CHUNK_SIZE (Default: 128)

pub(crate) const CHUNK_SIZE: usize = 128;
What it does:
  • Defines hashes per chunk for structural sharing
  • Each chunk = CHUNK_SIZE × 32 bytes = 4 KB (default)
Tradeoffs:
  • Larger (256): Fewer Arc allocations, lower snapshot cost, coarser copy-on-write granularity
  • Smaller (64): Finer-grained sharing, higher snapshot cost, more Arc overhead
When to change:
  • Increase to 256 if you take many snapshots and want lower memory overhead
  • Decrease to 64 if you rarely snapshot and want finer CoW granularity

CHUNKS_PER_SEGMENT (Default: 256)

const CHUNKS_PER_SEGMENT: usize = 256;
What it does:
  • Controls how many chunks are frozen into a single Arc slab
  • Each segment = CHUNKS_PER_SEGMENT × CHUNK_SIZE × 32 bytes = 1 MB (default)
Tradeoffs:
  • Larger (512): Fewer allocations, longer freezing pauses
  • Smaller (128): More frequent allocations, smoother latency
When to change:
  • Increase for batch-heavy workloads
  • Decrease for interactive workloads with latency constraints

PAR_CHUNK_SIZE (Default: 64)

#[cfg(feature = "parallel")]
const PAR_CHUNK_SIZE: usize = 64;
What it does:
  • Defines parents per rayon work unit
  • Smaller = more parallelism, more scheduling overhead
Tradeoffs:
  • Larger (128): Less overhead, coarser parallelism
  • Smaller (32): Finer parallelism, better load balancing, more overhead
When to change:
  • Increase for machines with fewer cores (4-8)
  • Decrease for machines with many cores (16+)

MAX_FRAME_PAYLOAD (Default: 128 MB)

const MAX_FRAME_PAYLOAD: usize = 128 * 1024 * 1024;
What it does:
  • Maximum WAL/checkpoint frame payload size
  • Limits insert_many batch size
When to change:
  • Increase if you insert more than 128 MB of leaves in a single batch
  • Formula: batch_size × 32 bytes ≤ MAX_FRAME_PAYLOAD
  • Default allows ~4M leaves per batch
Increasing MAX_FRAME_PAYLOAD increases memory usage for WAL buffering.
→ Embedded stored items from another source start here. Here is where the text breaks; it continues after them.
CuPt4Cr3 (space group P4/mmm, No. 123) / PBEsol (remark: not the ground state; without LO-TO splitting) / highest zone-center phonon frequency 319 cm-1
AuNiLa2Ge4 (space group Amm2, No. 38) / SevenNet-0 (machine-learned potential) / formation energy -0.76 eV/atom
ScVO3 (space group Pnma), +0.5% uniaxial strain along [010] / PBEsol / largest spin moment on one atom 1.507 μB / energy relative to the unstrained cell 0.152 meV/atom / uniaxial stress, positive in tension 0.849 GPa
SnZnMn6 (space group P-6m2, No. 187) / HSE06 (remark: not the ground state) / calculated band gap 0.00 eV
NiCs2H5 (space group P4/mmm, No. 123) / r2SCAN+rVV10 / volume 18.7 Å³/atom
chalcopyrite-type CuPN2 / r2SCAN / hole mass (harmonic mean over directions) 2.051 m_e
La4SbP2Te (space group P2/m, No. 10) / HSE06 / density of states within about 0.2 eV of the Fermi level 0.275 states/eV per atom / shear modulus (Hill average) 40.37 GPa / Young's modulus (Hill average) 101.0 GPa / Poisson's ratio (Hill average) 0.251 / longitudinal speed of sound in a polycrystal 4.550 km/s / transverse speed of sound in a polycrystal 2.623 km/s
WNb2Hf2C5 (space group R3m, No. 160), ε_biax = +1.6% in the (0001) plane / HSE12s / calculated band gap 0.00 eV
PbNiTeO6 (space group P312, No. 149) / PBEsol / volume 13.1 Å³/atom
GaFeMn6O2 (space group Fm-3m, No. 225), with the lattice vectors of Mn6FeGaN2 / PBEsol / density of states within about 0.2 eV of the Fermi level 0.821 states/eV per atom / spin polarisation near the Fermi level -2.56 % / largest spin moment on one atom 2.388 μB
RuNi2Pt2Pd (space group P4/mmm), +2% biaxial strain in the (001) plane, other dimensions held / LDA / density of states within about 0.2 eV of the Fermi level 1.663 states/eV per atom / spin polarisation near the Fermi level -35.09 % / largest spin moment on one atom 0.500 μB
C24H20O4 (space group P21/c) / r2SCAN+D3(BJ) / lattice constant c 18.20 Å / density 1.425 g/cm³ / mean distance to the nearest neighbour 1.159 Å / β of the conventional cell 126.1 ° / shortest distance from O to its first shell of neighbours 1.234 Å / longest distance from O to its first shell of neighbours 1.438 Å; vs experiment: a = 9.172, b = 6.048, c = 9.545 Å (290 K, synchrotron powder XRD, on the paper's own axes)
ZrNbSi2Bi2 (space group P4mm, No. 99) / WC / density of states within about 0.2 eV of the Fermi level 0.305 states/eV per atom
TiF3Cl (space group Pm-3m) / r2SCAN / density 3.728 g/cm³ / mean distance to the nearest neighbour 2.149 Å / lattice constant a 3.968 Å / mean distance from the Ti site to its 6 nearest neighbours 1.984 Å
Ga4NAs3 (space group P3m1, No. 156), with the lattice vectors of Ga4NP3 / r2SCAN+D3(BJ) / density of states within about 0.2 eV of the Fermi level 0.050 states/eV per atom
Ce3LuTe2SeS (space group Pm) / MACE-MPA-0 (machine-learned potential) / shear modulus (Hill average) 32.90 GPa / Young's modulus (Hill average) 83.28 GPa / Poisson's ratio (Hill average) 0.266 / longitudinal speed of sound in a polycrystal 3.751 km/s / transverse speed of sound in a polycrystal 2.119 km/s / elastic Debye temperature 233.2 K
HfPt2Ge2 (space group I4/mmm, No. 139) / r2SCAN / formation energy -0.41 eV/atom
MnPd2Co2 (space group I4mm, No. 107) / HISS / density of states within about 0.2 eV of the Fermi level 0.336 states/eV per atom / spin polarisation near the Fermi level -45.79 % / largest spin moment on one atom 4.104 μB
GaCoCrRu (space group F-43m, No. 216) / MACE-MPA-0 (machine-learned potential) / formation energy -0.14 eV/atom
PbLa2ZnO6 (space group R-3, No. 148) / HSE06 / volume 13.7 Å³/atom
NbTaN2 (space group Pmma, No. 51) / PBEsol+DMFT / calculated band gap 0.00 eV
H3Se2 (space group P1, No. 1), external pressure of 4 GPa / LDA / volume 12.3 Å³/atom
TiNiSi3 (space group Cmmm) / PBEsol (remark: without LO-TO splitting) / highest zone-center phonon frequency 544 cm-1
C10H10Cl2CdN6O2 (space group P-1, No. 2), +2.4% equibiaxial strain in (001), other strain components zero / r2SCANh / calculated band gap 3.69 eV
TiTaIrNi5 (space group Pmm2) / PBEsol / bulk modulus 243 GPa
TiCr4C5 (space group R-3m, No. 166) / PET-OMat-S (machine-learned potential) / elastic constant C44 186.0 GPa / Poisson's ratio (Hill average) 0.241 / longitudinal speed of sound in a polycrystal 9.047 km/s / transverse speed of sound in a polycrystal 5.282 km/s / elastic Debye temperature 845.8 K
CrFrTe2 (space group R-3m, No. 166) / DD-r2SCANH / calculated band gap 0.85 eV
Zr3CdC2 (space group P63/mmc, No. 194) / PET-OMat-S (machine-learned potential) / volume 16.7 Å³/atom
yttrium oxytelluride (space group I4/mmm, No. 139), ε_biax = +1% in the (110) plane / PBEsol (remark: without LO-TO splitting) / highest zone-center phonon frequency 519 cm-1
PZT 50/50 (space group Pmm2, No. 25), ε_biax = +1.5% in the (001) plane / PBE0 / calculated smallest direct gap 4.344 eV
TiScP2 (space group P4/mmm, No. 123) / OFR2 / density of states within about 0.2 eV of the Fermi level 0.487 states/eV per atom / mean Fermi velocity 4.790 10⁵ m/s
VCrPt6 (space group P4/mmm), -0.75% biaxial strain in the (001) plane / r2SCAN / lattice constant a 5.460 Å / lattice constant c 3.934 Å / density 18.03 g/cm³ / mean distance to the nearest neighbour 2.715 Å / shortest distance from Cr to its first shell of neighbours 2.730 Å / longest distance from Cr to its first shell of neighbours 2.771 Å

Ensure you have sufficient RAM.

Runtime Configuration

ROTORTREE_PARALLEL_THRESHOLD (Default: 1024)

Controls when parallelism kicks in:
export ROTORTREE_PARALLEL_THRESHOLD=2048
cargo run --release --features parallel
What it does:
  • Minimum parent count before rayon parallelism is used
  • Below threshold = single-threaded
  • Above threshold = parallel
Tuning guide:
1

Measure your batch sizes

let leaves = vec![...];
let parent_count = leaves.len().div_ceil(N);
println!("Parent count: {}", parent_count);
2

Set threshold based on workload

  • Small batches (<1000 leaves): ROTORTREE_PARALLEL_THRESHOLD=4096
  • Medium batches (1K-100K leaves): ROTORTREE_PARALLEL_THRESHOLD=1024 (default)
  • Large batches (>100K leaves): ROTORTREE_PARALLEL_THRESHOLD=512
3

Benchmark and iterate

cargo bench --features parallel -- tree_bench_parallel

Rayon Thread Pool

Control parallelism explicitly:
rayon::ThreadPoolBuilder::new()
    .num_threads(8)  // Limit to 8 threads
    .stack_size(2 * 1024 * 1024)  // 2 MB stack per thread
    .build_global()
    .unwrap();

// All insert_many calls now use max 8 threads
let tree = LeanIMT::<Blake3Hasher, 4, 20>::new(Blake3Hasher);
tree.insert_many(&large_batch).unwrap();
Set the thread pool before creating any trees. It’s a global configuration.

Tree Parameters

Branching Factor (N)

Choose N based on your depth vs leaf-count tradeoff:
LeanIMT::<Blake3Hasher, 2, 20>::new(Blake3Hasher)
Characteristics:
  • Deepest trees
  • Smallest proofs (1 sibling per level)
  • Slowest insertion (most levels to update)
  • Best for: ZK circuits with size constraints
Capacity comparison:
NMAX_DEPTHMax LeavesTypical Proof Size
220~1M~640 bytes
416~4.3B~2 KB
810~1B~2.5 KB
168~4.3B~4 KB
Recommendation: Use N=4 for most workloads. It provides the best balance between insertion speed, proof size, and tree depth.

MAX_DEPTH

Set based on expected leaf count:
// Example: 1 billion leaves with N=4
let max_leaves = 4_u64.pow(MAX_DEPTH);
let required_depth = (leaves as f64).log(4.0).ceil() as usize;

// Add buffer for growth
let safe_depth = required_depth + 2;
Setting MAX_DEPTH too high wastes memory (allocates array of that size). Setting it too low causes insertion failures. Add 10-20% headroom.

Storage Configuration

Flush Policy Tuning

FlushPolicy::Interval(Duration::from_millis(100))
Less frequent fsyncs = higher throughput, higher data loss risk (up to 100ms)

Checkpoint Policy Tuning

CheckpointPolicy::OnClose
Effect: Never checkpoint during operation, only on closePros: Maximum write throughput, no checkpoint pausesCons: Longer recovery time (must replay full WAL)

Tiering Configuration

Balance memory usage vs proof generation speed:
TieringConfig { pin_above_level: 0 }
Effect: Keep all levels in memoryMemory: ~1 GB per 100M leaves (with N=4)Proof gen: ~10-50 μs (constant)
With mmap, the OS page cache acts as a transparent cache. First proof access is slow (disk I/O), subsequent accesses are fast (page cache hit).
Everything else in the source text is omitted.